The Meaning of Halloween: Why is Halloween celebrated?

This week the Halloween spirit is near already to be celebrated with little ghosts and goblins in the streets asking for candy and scaring one another. People make fires to tell spooky stories, go to cinemas to watch scary movies and decorate houses with pumpkins carved into jack-o’-lanterns.

But Halloween is not what we see commercialized and celebrated. Halloween is much more than fancy and creative costumes, decorations; the  holiday has a rich and interesting history.

Celtic Festival of Samhain


As the Encyclopedia Britannica states,

In ancient Britain and Ireland, the Celtic Festival of Samhain was observed on October 31, at the end of summer…. 
The souls of the dead were supposed to revisit their homes on this day and the autumnal festival acquired sinister significance, with ghosts, witches, goblins, black cats, fairies and demons of all kinds said to be roaming about. It was the time to placate the supernatural powers controlling the processes of nature. In addition, Halloween was thought to be the most favorable time for divinations concerning marriage, luck, health, and death. It was the only day on which the help of the devil was invoked for such purposes.

The current Halloween practice, costumes and symbols have undergone significant change throughout history due to the Western culture. However, in early America Halloween was not celebrated as America had strong Christian roots. It is believed that in small Irish settlement people celebrated Halloween; because of the potato famine, many Irish people migrated to America taking with them their costumes.

Today’s Halloween is an Irish holiday at some point, with its origins going back to the Celtic winter festival. America witnessed a national spiritual rise in 1848  which spread the popularity of Halloween as well.

Interesting Halloween Facts


Celebrated with fireworks, Halloween is established as a national holiday in Ireland and on this day children are released from school for the week.

Witches put candles into skulls to light the way to coven meetings; carved pumpkins may have originated from the skull collection of witches.

People wore masks and scary costumes to frighten away the evil ghosts or to hide from them.

A special banquet table was set outdoors for the spirit of dead people to come over, after which people wearing their costumes tried to lead ghosts away.
Besides the scary costumes, people had light with them with a purpose of frightening and leading away the spirits of dead people.

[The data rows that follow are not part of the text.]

Simulation summary

Measurements on BaVS3 (P63/mmc) find a volume of 21.97 Å³/atom (diffraction).
Task: estimate the GGA-PBEsol result for BaVS₃ (space group P6₃/mmc, #194).
Answer: atomic volume 21.1 A^3/atom

Task: estimate the PBEsol0 result for SiS₂ (space group Pa3̄, #205).
Answer: calculated VBM–CBM gap 0.57 eV

Measurements on FePO4 (Pnma) find an ordered moment of 4.15 μB (for Fe, at 2 K, by neutron diffraction, on a powder).
Q: What does PBE0 give for trigonal FePO₄ ((112̄0)-plane biaxial strain: -1%) (remark: not the ground state)?
A: The maximum local spin moment is 4.204 μ_B.

In the lab, NaNO3 (R-3c) shows a highest zone-centre phonon of 1384 cm⁻¹ (powder, film, micro-Raman).
Q: What does GGA-PBE give for NaNO₃ (space group R32, #155) (+4.5% [11̄00]/[0001] shear strain) (remark: without LO-TO splitting)?
A: The highest phonon wavenumber at q = 0 (without LO–TO splitting) is 1342 1/cm.

Q: What does GGA-PBEsol give for ordered Cd₀.₅Zn₀.₅Se (space group P6₃mc, #186) ((0001)-plane biaxial strain: +3%)?
A: The hole effective mass (harmonic mean over directions) is 0.213 m_0, the elastic strain energy is 12.46 meV per atom and the average in-plane stress (tensile positive) is 2.695 GPa.

Q: What does MACE-MPA-0 (machine-learned potential) give for ScBiAl₂O₆ (space group R3, #146) (remark: without LO-TO splitting)?
A: The highest phonon wavenumber at q = 0 (without LO–TO splitting) is 705 1/cm.

Task: estimate the MACE-MPA-0 (machine-learned potential) result for NbTi2W3N6 (space group P3m1) (at 10 GPa).
Answer: atomic volume 9.9 A^3/atom

Task: estimate the LDA result for ordered Sr₀.₅Ca₀.₅HfO₃ (space group I4̄2m, #121) ((001)-plane biaxial strain: -2.4%).
Answer: elastic strain energy 16.04 meV per atom and average in-plane stress (tensile positive) -8.762 GPa

Task: estimate the GGA-PBE result for ordered Cd₀.₅Zn₀.₅S (space group P3m1, #156) ((0001)-plane biaxial strain: -3%) (remark: without LO-TO splitting).
Answer: highest phonon wavenumber at q = 0 (without LO–TO splitting) 336 1/cm

Measurements on Sn (I41/amd) find a volume of 27.05 Å³/atom (diffraction).
Q: What does GGA-PBEsol give for hcp Sn (space group P6₃/mmc, #194) (initial structure: hcp)?
A: The atomic volume is 26.2 A^3/atom.

In experiments on K2SiF6 (Fm-3m), the highest zone-centre phonon is 722 cm⁻¹ (cubic, powder, infrared and INS).
Task: estimate the r²SCAN result for cubic K₂SiF₆ (remark: without LO-TO splitting).
Answer: highest phonon wavenumber at q = 0 (without LO–TO splitting) 733 1/cm

Q: What does SevenNet-l3i5 (machine-learned potential) give for LiBiS₃ (space group R3̄c, #167) (remark: doubtful: it relaxed to a cell whose proportions differ from the given one's by over 8%)?
A: The atomic volume is 22.6 A^3/atom.

Task: estimate the r2SCAN+rVV10 result for ordered Sn₀.₅Ge₀.₂₅Si₀.₂₅O₂ (space group Pm, #6) ((001)-plane biaxial strain: +1%).
Answer: me* 0.23 m_0

Task: estimate the PBE+rVV10L result for InAs (space group Immm, #71).
Answer: near-Fermi-level density of states (DOS, window half-width ≈ 0.4 eV) 0.529 states/eV per atom

Q: What does RPBE give for Fe₇Co₄Ni₃ (space group Pm, #6)?
A: The near-Fermi-level density of states (DOS, window half-width ≈ 0.4 eV) is 1.040 states/eV per atom, the spin polarisation in the vicinity of the Fermi level is -40.97 % and the maximum local spin moment is 2.574 μ_B.

Q: What does r²SCAN give for K2CuSb (space group Cmcm) (+1% biaxial strain in the (001) plane)?
A: The hole effective mass (harmonic mean over directions) is 1.411 m_0, the elastic strain energy is 0.638 meV per atom and the average in-plane stress (tensile positive) is 0.349 GPa.

Task: estimate the GGA-PBE result for Ni₂AgSn (space group Fm3̄m, #225).
Answer: atomic volume 14.8 A^3/atom

As measured, C (diamond, Fd-3m) has a band gap of 5.4 eV (0 K).
Task: estimate the HSE result for lonsdaleite (C) (space group P63/mmc).
Answer: calculated VBM–CBM gap 4.51 eV

Task: estimate the r²SCAN result for MgVAsO₆ (space group Cm, #8) (P = 3 GPa) (remark: doubtful).
Answer: hole effective mass (harmonic mean over directions) 2.085 m_0

Task: estimate the GGA-PBE result for KScCd₂F₈ (space group Cm, #8) (under uniaxial strain of +1.5% in the [010] direction) (remark: doubtful).
Answer: lattice parameter along the a axis 17.24 angstrom

Task: estimate the GGA-PBE result for MoMnN (space group Fdd2, #43).
Answer: atomic volume 11.1 A^3/atom

Task: estimate the SCAN result for Co₄MgPb (space group P6̄m2, #187) (P = 10 GPa).
Answer: near-Fermi-level density of states (DOS, window half-width ≈ 0.2 eV) 0.762 states/eV per atom, spin polarisation in the vicinity of the Fermi level -62.59 % and maximum local spin moment 1.881 μ_B

Q: What does r²SCAN give for TaN (space group P63/mmc)?
A: The lowest zone-center optical phonon frequency (negative if imaginary) is 119.2 1/cm.

Q: What does r²SCAN give for In3Al2As5 (space group R3m) (-1% biaxial strain in the (0001) plane)?
A: The elastic strain energy is 2.336 meV per atom and the average in-plane stress (tensile positive) is -1.434 GPa.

First-principles data

Compound & System & Method & Remark & Result \\
\hline
substrate-free ZrO$_2$ film 8 cation layers thick, cut parallel to the (111) plane of the monoclinic P21/c crystal & uncapped, lattice free to relax in plane, pre-relaxation areas & one-shot HSE06 on r2SCAN+rVV10 orbitals and geometries & this method missed its lab check; the k-mesh can miss a band edge & ionisation energy (from the bulk band edge, mean of both faces) 7.95 eV \\
substrate-free HfO$_2$ film 8 cation layers thick, cut parallel to the (110) plane of the monoclinic P21/c crystal & double-sided H$_2$O adsorption, 1 per side per 38 Å² cell & one-shot HSE06 on r2SCAN+rVV10 orbitals and geometries & this method missed its lab check; sensitive to the arrangement of H; the k-mesh can miss a band edge & ionisation energy (from the bulk band edge, mean of both faces) 7.66 eV \\
t-Hf$_{0.5}$Zr$_{0.5}$O$_2$ (110) slab in vacuum (P42/nmc, 6 cation layers) & indexed on a 3.6 × 3.6 × 5.2 Å cell, Hf and Zr in alternate planes, in-plane lattice relaxed, with areas as cut, bare & HSE06 on r2SCAN+rVV10 geometries & not checked against measurements; the k-mesh can miss a band edge & ionisation energy (mean of both faces) 8.39 eV; electron affinity (mean of both faces) 3.33 eV; calculated band gap (counting any surface states) 5.07 eV \\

Halloween masks and costumes may have originated from Celtic Druid traditions, when they wore animal heads and skins to acquire the power of the animal during ceremonies.

Through costumes, it was possible for people to change their personality and get into the spiritual world.

As a catholic legend goes, churches that did not have relics, they prepared a parade
where parishioners dressed as the patron saints; others dressed as angels or devils.

The tradition when people go from door to door may have originated from the Druid process of bagging material for the bonfire.

People, fearing the tricks of witches, prepared special ‘treating’ (food) for them. Otherwise, they believed that terrible things might happen to them.

It was a day of humor and fear…later on people turned this tradition into making tricks on other people, making jokes and harming others, and only witches and ghosts were blamed for that.